Mr Joyce said on Monday that he expected Boeing and Airbus to each submit a "best and final offer" by August for a potential multibillion-dollar order of jets to complete Qantas' "Project Sunrise".
Airbus is pitching its A350 up against Boeing's new 777X to operate the journeys of up to 21 hours, which could start in late 2022 and become the world's longest flights.
“We met in the last two days with both the senior executives of Boeing and Airbus … and we had very good discussion with both of them," Mr Joyce said on the sidelines of the International Air Transport Association's AGM in Seoul.
"Both are very keen to win this.”
However Mr Joyce said some of the original ambitions of the project had been scaled back, including that the flights will not operate with a full cabin of passengers, to remove the weight required for the planes to fly so far.
There will be four, newly designed cabin classes - economy, premium economy, business and first - unlike Qantas' Boeing Dreamliners that fly Perth-London non-stop which do not have a first class.
Qantas had earlier explored using space in the jets' undercarriage to build children's play areas, bar and offices, and even install bunk-beds for economy passengers to sleep in.
But working through the business case for the flights, Mr Joyce said Qantas had discovered that "putting stuff in the baggage hold ... doesn’t work".
However yet-to-be revealed cabin designs do include a more modest exercise zone for economy passengers to stretch their legs on the marathon flights.
"We are, on the aircraft, looking at a zone that we’re calling the ‘fourth zone’, for people to stretch and exercise and hydrate," he said.
"And that will be part of the product that we use to launch.”
Along with prices from Airbus and Boeing, Qantas' decision hinges on negotiating a new pay deal for pilots, and changing flight safety rules to allows them to fly longer sectors.
With a number of other important projects for Qantas to get on with, including replacing its ageing domestic fleet, Mr Joyce said the Sunrise project would come to a conclusion by the end of the year “one way or another”.

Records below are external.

Computed properties of K3AlP2 (C2/c)

K3AlP2 was built from K3BP2 (C2/c) by replacing B by Al.

Method
Our DFT code relaxed the cell in r2SCAN, with our DFT code's soft PAW datasets, plane waves to 500 eV, Gaussian smearing of 0.02 eV. A copy was also relaxed with the hybrid HSE06 (our DFT code) and PBEsol (our DFT code).

Computing times, on virtual CPUs of a shared AMD EPYC server
Method | k-points | One run
r2SCAN (our DFT code) | 4×4×3 | 79 s on 1 CPU
r2SCAN (VASP) | 4×4×3 | not given
PBEsol (our DFT code) | 4×4×3 | 37 s on 1 CPU
SCAN (GPAW) | 4×4×3 | not given
LMBJ (VASP) | 4×4×3 | not given
HSE06 (our DFT code) | 4×4×3 | 2.3 min on 2 CPUs
DD-RSH-CAM (our DFT code) | 2×2×2 | 85 s on 1 CPU
One run is the wall time to compute the 12-atom cell from scratch, at fixed geometry with those k-points, plus any analysis of its bands, orbitals and charges, which differs between methods. One run of DD-RSH-CAM (our DFT code) leaves out the run for its permittivity.

The cell's proportions changed by 80% as it relaxed. The formation energy's elemental references include orthorhombic P.

Structure
The crystal is monoclinic (C2/c). Its primitive cell in POSCAR format:
K3AlP2
1.0
7.0322 -4.1889 0.9738
7.0322 4.1889 0.9738
-3.1014 0 7.1708
Al P K
2 4 6
Direct
0.2533 0.7467 0.25
0.7467 0.2533 0.75
0.9074 0.3598 0.6679
0.0926 0.6402 0.3321
0.6402 0.0926 0.8321
0.3598 0.9074 0.1679
0.8454 0.1546 0.25
0.1546 0.8454 0.75
0.7473 0.7165 0.9927
0.2527 0.2835 0.0073
0.2835 0.2527 0.5073
0.7165 0.7473 0.4927

Properties
Property | Method and value
Band gap (eV) | r2SCAN gives 1.43, HSE06 gives 1.79, PBEsol gives 1.07
Formation energy (eV/atom) | r2SCAN gives −0.468, HSE06 gives −0.389, PBEsol gives −0.298
Volume per atom (Å³) | r2SCAN gives 37.31, HSE06 gives 37.59, PBEsol gives 36.25
Bulk modulus (GPa) | PBEsol gives 15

And said he wasn't afraid to decide against the project, despite the hype and global media attention it had attracted.
"It is shareholders’ money and it’s going to be billions of dollars," he said.
“You have to know when to say no. If the business case doesn’t work ... we will be ruthless and we will kill the project."
On pay negotiations, Mr Joyce said pilots knew that Sunrise flights would open up opportunities for promotions and grow the airline.
The easiest thing Qantas could do was to give the money it would spend on Sunrise to shareholders through buybacks instead, he said. The airline has returned more than $3 billion to investors through dividends and buybacks since 2015.
The aircraft manufacturer's final offers expected in August will include order prices, and guarantees around aircraft performance, maintenance costs and reliability.
Mr Joyce said he would seek incentives from airports and state governments to help decide which possible route it would launch Sunrise with, with Sydney and Melbourne the leading Australian contenders, while London and New York are the top international destinations.
Qantas was still interested in launching a Perth-Paris service but would not commit to buying the new Dreamliners required while it was still in dispute with Perth Airport over service fees.
Paris would be another potential destination from Australia's east coast if it buys A350s or 777Xs, along with Frankfurt and Chicago, Mr Joyce said.